Unions have always turned to the same trump card when trying to convince employees to unionize: Unions members make more money.
It’s a compelling and appealing argument. But it’s also becoming less true by the year. Bloomberg BNA has released a new report demonstrating that the wage gap is growing smaller—and mainly because union wages are declining.
The drops aren’t staggering, but they’re definitely noticeable. As BNA noted:
[E]ven though union members earned about $1.21 for every dollar earned by nonunion workers in 2012, their mean hourly wage fell for the second year in a row—only the fourth back-to-back decline in the past 30 years. Nonunion workers, on the other hand, saw their wages in 2012 grow for the first time in four years.
These changes are close to historic levels, as they have “ narrow[ed] the gap between union and nonunion pay to its third-lowest point (79.1 percent) since the Data Book started keeping track in 1973.”

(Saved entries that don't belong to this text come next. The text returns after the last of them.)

According to PET-OMat-S (machine-learned potential), PbHg4Te5 in I-4m2 (remark: without LO-TO splitting) has a top zone-centre optical mode of 121 cm-1.
At the r2SCAN level, KYbO2 in R-3m (in the RbYbO2 lattice) (remark: 4f levels left out) shows a calculated direct band gap of 4.156 eV.
According to PBEsol, LaCN2F in Cmcm has a unit-cell edge length a of 3.832 Å, a unit-cell edge length b of 8.684 Å, a c of 7.758 Å, a density ρ of 5.093 g/cm^3 and a mean nearest-neighbour distance of 1.760 Å.
At the MN12-SX level, GeSb4STe6 in P-3m1 (remark: doubtful) shows a calculated band gap of 0.47 eV.
According to rev-vdW-DF2, MgV2O2F8 in C2/m (under an applied pressure of 1 GPa) has an average volume per atom of 13.7 Å^3/atom.
According to PBEsol+DMFT, Ti4Mn3Pd in P4/mmm (uniaxially strained by -1.6% along [110]) has a calculated band gap of 0.00 eV.
At the PBEsol level, Hf5C3P2 in R-3m shows an average volume per atom of 14.3 Å^3/atom.
At the CAM-B3LYP level, NaMg2AlSeS3 in Cm (ε_biax = +1% in the (010) plane) shows a calculated band gap of 6.88 eV.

Calculated properties

* clean Cu<sub>2</sub>O(111) surface, ordered monolayer of the phosphonic acid C6H2F5O3P (R-PO(OH)2 → RPO3H* + H*, R = pentafluorophenyl, H* on a surface anion): optB88-vdW on rev-vdW-DF2 geometries (remark: not checked against measurements; a non-stoichiometric surface may be more stable; a small difference, which magnifies errors; at one density or more, includes a rearrangement of the surface; at one density or more, a proton has passed between the heads, so the equation gives their average form) ΔE per added molecule (2.15 → 3.23 molecules/nm², ΔE < 0 favorable) -3.4 eV
* bare Ru(0001), inhibitor layer of benzaldehyde (bound by benzaldehyde → C7H5O* + ½ H2), 1.57 nm² cell: r²SCAN+rVV10 (remark: this method missed its lab check on layers' densities and losses) coverage-dependent reaction energy per added molecule (0 to 0.6 molecules per nm²) -3.29 eV, coverage-dependent reaction energy per added molecule (0.6 to 1.3 molecules per nm²) -3.29 eV, coverage-dependent reaction energy per added molecule (1.3 to 1.9 molecules per nm²) -3.22 eV, coverage-dependent reaction energy per added molecule (1.9 to 2.5 molecules per nm²) -1.44 eV, coverage-dependent reaction energy per added molecule (2.5 to 3.2 molecules per nm²) 0.05 eV
* amorphous HfO<sub>2</sub> with 6.7 OH/nm², inhibitor layer of methanethiol (bound by MeSH + OH* → CH3S* + H2O), 1.19 nm² cell: ωB97M-V//r²SCAN+rVV10 (remark: r2SCAN+rVV10 missed its lab check on layers' densities and losses; one patch of a glass that a learned potential made) coverage-dependent reaction energy per added molecule (0 to 0.8 molecules per nm²) 0.08 eV, coverage-dependent reaction energy per added molecule (0.8 to 1.7 molecules per nm²) 0.10 eV, coverage-dependent reaction energy per added molecule (1.7 to 2.5 molecules per nm²) -0.10 eV, coverage-dependent reaction energy per added molecule (2.5 to 3.3 molecules per nm²) 0.31 eV, coverage-dependent reaction energy per added molecule (3.3 to 4.2 molecules per nm²) 0.61 eV
* dried amorphous SiO<sub>2</sub> with 1.4 × 10¹⁴ free OH/cm² and strained, exposed surface Si, inhibitor layer of aniline (bound by aniline → C6H6N* + H*, opening a bond of the surface), 1.45 nm² cell: rev-vdW-DF2//r²SCAN+rVV10 (remark: r2SCAN+rVV10 missed its lab check on layers' densities and losses; one more molecule would fit; one patch of a glass that a learned potential made; sensitive to the site; the slab has a lower form) coverage-dependent reaction energy per added molecule (0.7 to 1.4 molecules per nm²) -1.52 eV, coverage-dependent reaction energy per added molecule (1.4 to 2.1 molecules per nm²) -0.91 eV
* Mo(110) (clean surface), ordered monolayer of the alkyne C8H6 (R-C≡CH → RCC* + ½ H2, R = phenyl): r²SCAN+rVV10 on rev-vdW-DF2 geometries (remark: not checked against measurements; a small difference, which magnifies errors) ΔE per added molecule (3.58 → 4.09 molecules/nm², ΔE < 0 favorable) -3.6 eV, ΔE per added molecule (4.09 → 4.77 molecules/nm², ΔE < 0 favorable) -3.6 eV
* Cu(100) (clean surface), ordered monolayer of the alkyne C20H38 (R-C≡CH → RCC* + ½ H2, R = octadecyl): BEEF-vdW on rev-vdW-DF2 geometries (remark: not checked against measurements; a small difference, which magnifies errors) ΔE per added molecule (3.94 → 4.51 molecules/nm², ΔE < 0 favorable) -1.1 eV, ΔE per added molecule (4.51 → 5.26 molecules/nm², ΔE < 0 favorable) -0.8 eV
* Ge(100)-(2×1):H with one H per dimer atom, inhibitor layer of (dimethylamino)trimethylsilane (bound by SiMe3(NMe2) + H* → SiC3H9* + C2H7N), 1.28 nm² cell: rev-vdW-DF2//r²SCAN+rVV10 (remark: r2SCAN+rVV10 missed its lab check on layers' densities and losses; the full layer is unfavourable at 200 °C and 100 Pa; this layer may not form) coverage-dependent reaction energy per added molecule (2.3 to 3.1 molecules per nm²) 0.39 eV, coverage-dependent reaction energy per added molecule (3.1 to 3.9 molecules per nm²) 2.45 eV
* bare (0001) face of cobalt, inhibitor layer of butanal (bound by butanal → C4H7O* + ½ H2), 1.47 nm² cell: rev-vdW-DF2//r²SCAN+rVV10 (remark: r2SCAN+rVV10 missed its lab check on layers' densities and losses) coverage-dependent reaction energy per added molecule (4.1 to 4.8 molecules per nm²) -0.86 eV, coverage-dependent reaction energy per added molecule (4.8 to 5.4 molecules per nm²) -0.53 eV, coverage-dependent reaction energy per added molecule (5.4 to 6.1 molecules per nm²) -0.21 eV, coverage-dependent reaction energy per added molecule (6.1 to 6.8 molecules per nm²) 1.33 eV
* clean TiN(100) surface, ordered monolayer of the carboxylic acid C11H5F17O2 (R-COOH → RCOO* + ½ H2, R = 1H,1H,2H,2H-perfluorodecyl): BEEF-vdW on rev-vdW-DF2 geometries (remark: not checked against measurements; a small difference, which magnifies errors) ΔE per added molecule (2.80 → 3.20 molecules/nm², ΔE < 0 favorable) -3.1 eV, ΔE per added molecule (3.20 → 3.74 molecules/nm², ΔE < 0 favorable) -2.2 eV
* Au(111) (clean surface), ordered monolayer of the thiol C6HF5S (R-SH → RS* + ½ H2, R = pentafluorophenyl): BEEF-vdW on rev-vdW-DF2 geometries (remark: not checked against measurements; without the metal adatoms that real thiolates bind; without the herringbone reconstruction; a small difference, which magnifies errors) ΔE per added molecule (2.75 → 3.43 molecules/nm², ΔE < 0 favorable) -0.6 eV, ΔE per added molecule (3.43 → 3.92 molecules/nm², ΔE < 0 favorable) 1.6 eV
* OH-terminated disordered RuO<sub>2</sub> layer on Ru(0001) at 3.8 OH/nm², modelling native ruthenium oxide, inhibitor layer of bis(dimethylamino)dimethylsilane (bound by SiMe2(NMe2)2 + H* → SiC4H12N* + C2H7N), 1.57 nm² cell: optB88-vdW//r²SCAN+rVV10 (remark: r2SCAN+rVV10 missed its lab check on layers' densities and losses; its electronic state is in doubt; one patch of a glass that a learned potential made) coverage-dependent reaction energy per added molecule (0 to 0.6 molecules per nm²) -1.38 eV, coverage-dependent reaction energy per added molecule (0.6 to 1.3 molecules per nm²) -1.37 eV, coverage-dependent reaction energy per added molecule (1.3 to 1.9 molecules per nm²) -1.00 eV, coverage-dependent reaction energy per added molecule (1.9 to 2.5 molecules per nm²) -0.29 eV
* pristine (001) facet of monoclinic-phase WO<sub>3</sub>, ordered monolayer of the amine C10H6F17N (R-NH2 → RNH2*, R = 1H,1H,2H,2H-perfluorodecyl): optB88-vdW on rev-vdW-DF2 geometries (remark: not checked against measurements; a small difference, which magnifies errors) ΔE per added molecule (1.84 → 3.69 molecules/nm², ΔE < 0 favorable) -2.7 eV
* adsorbate-free α-Al<sub>2</sub>O<sub>3</sub>(0001), ordered monolayer of the thiol C12H26S (R-SH → RS* + H*, R = dodecyl, H* on a surface anion): optB88-vdW on rev-vdW-DF2 geometries (remark: not checked against measurements; a small difference, which magnifies errors) ΔE per added molecule (2.56 → 3.41 molecules/nm², ΔE < 0 favorable) -2.8 eV, ΔE per added molecule (3.41 → 5.11 molecules/nm², ΔE < 0 favorable) -2.8 eV
* bare W(110), inhibitor layer of pyridine (bound by pyridine → C5H4N* + ½ H2), 1.48 nm² cell: r²SCAN+rVV10 (remark: this method missed its lab check on layers' densities and losses) coverage-dependent reaction energy per added molecule (4 to 4.7 molecules per nm²) -0.59 eV, coverage-dependent reaction energy per added molecule (4.7 to 5.4 molecules per nm²) 0.14 eV
* bare Ta(110), ordered monolayer of the phosphonic acid C6H7O3P (R-PO(OH)2 → RPO3H* + ½ H2, R = phenyl): optB88-vdW on rev-vdW-DF2 geometries (remark: not checked against measurements; a small difference, which magnifies errors; at one density or more, a proton has passed between the heads, so the equation gives their average form) ΔE per added molecule (4.35 → 5.21 molecules/nm², ΔE < 0 favorable) -1.6 eV
* hydroxylated m-ZrO<sub>2</sub>(-111) with 4.5 bridging OH/nm², inhibitor layer of ethanol (bound by EtOH + OH* → C2H5O* + H2O), 1.33 nm² cell: rev-vdW-DF2//r²SCAN+rVV10 (remark: r2SCAN+rVV10 missed its lab check on layers' densities and losses) coverage-dependent reaction energy per added molecule (0 to 0.8 molecules per nm²) -0.17 eV, coverage-dependent reaction energy per added molecule (0.8 to 1.5 molecules per nm²) -0.17 eV, coverage-dependent reaction energy per added molecule (1.5 to 2.3 molecules per nm²) -0.19 eV, coverage-dependent reaction energy per added molecule (2.3 to 3 molecules per nm²) -0.19 eV, coverage-dependent reaction energy per added molecule (3 to 3.8 molecules per nm²) -0.18 eV, coverage-dependent reaction energy per added molecule (3.8 to 4.5 molecules per nm²) -0.12 eV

Nowhere are these seismic shifts more apparent than in the private sector. For the second time in the last decade, the ratio between union and nonunion pay is higher in the public sector than in the private sector—$1.18 on the dollar to $1.17, respectively. This is a dramatic drop since the 1980s, when “the ratio used to be as high as $1.35 in the 1980s.”
Some industries have even seen nonunion pay exceed union pay. Consider the case of manufacturing where “union members earned just 96 cents for every dollar earned by nonunion workers.”
Oh, and one other thing: None of these numbers factor in union dues. Once those are accounted for, the wage differential grows smaller still. Ouch.
All told, these changes point to something that many union members have known for years: Union officials are no longer serving the best interest of their members. Instead of prioritizing workers’ welfare, they’ve become distracted by the billions they spend on political campaigns, the size of their own paychecks, and other peripheral issues—none of which help the people they claim to represent.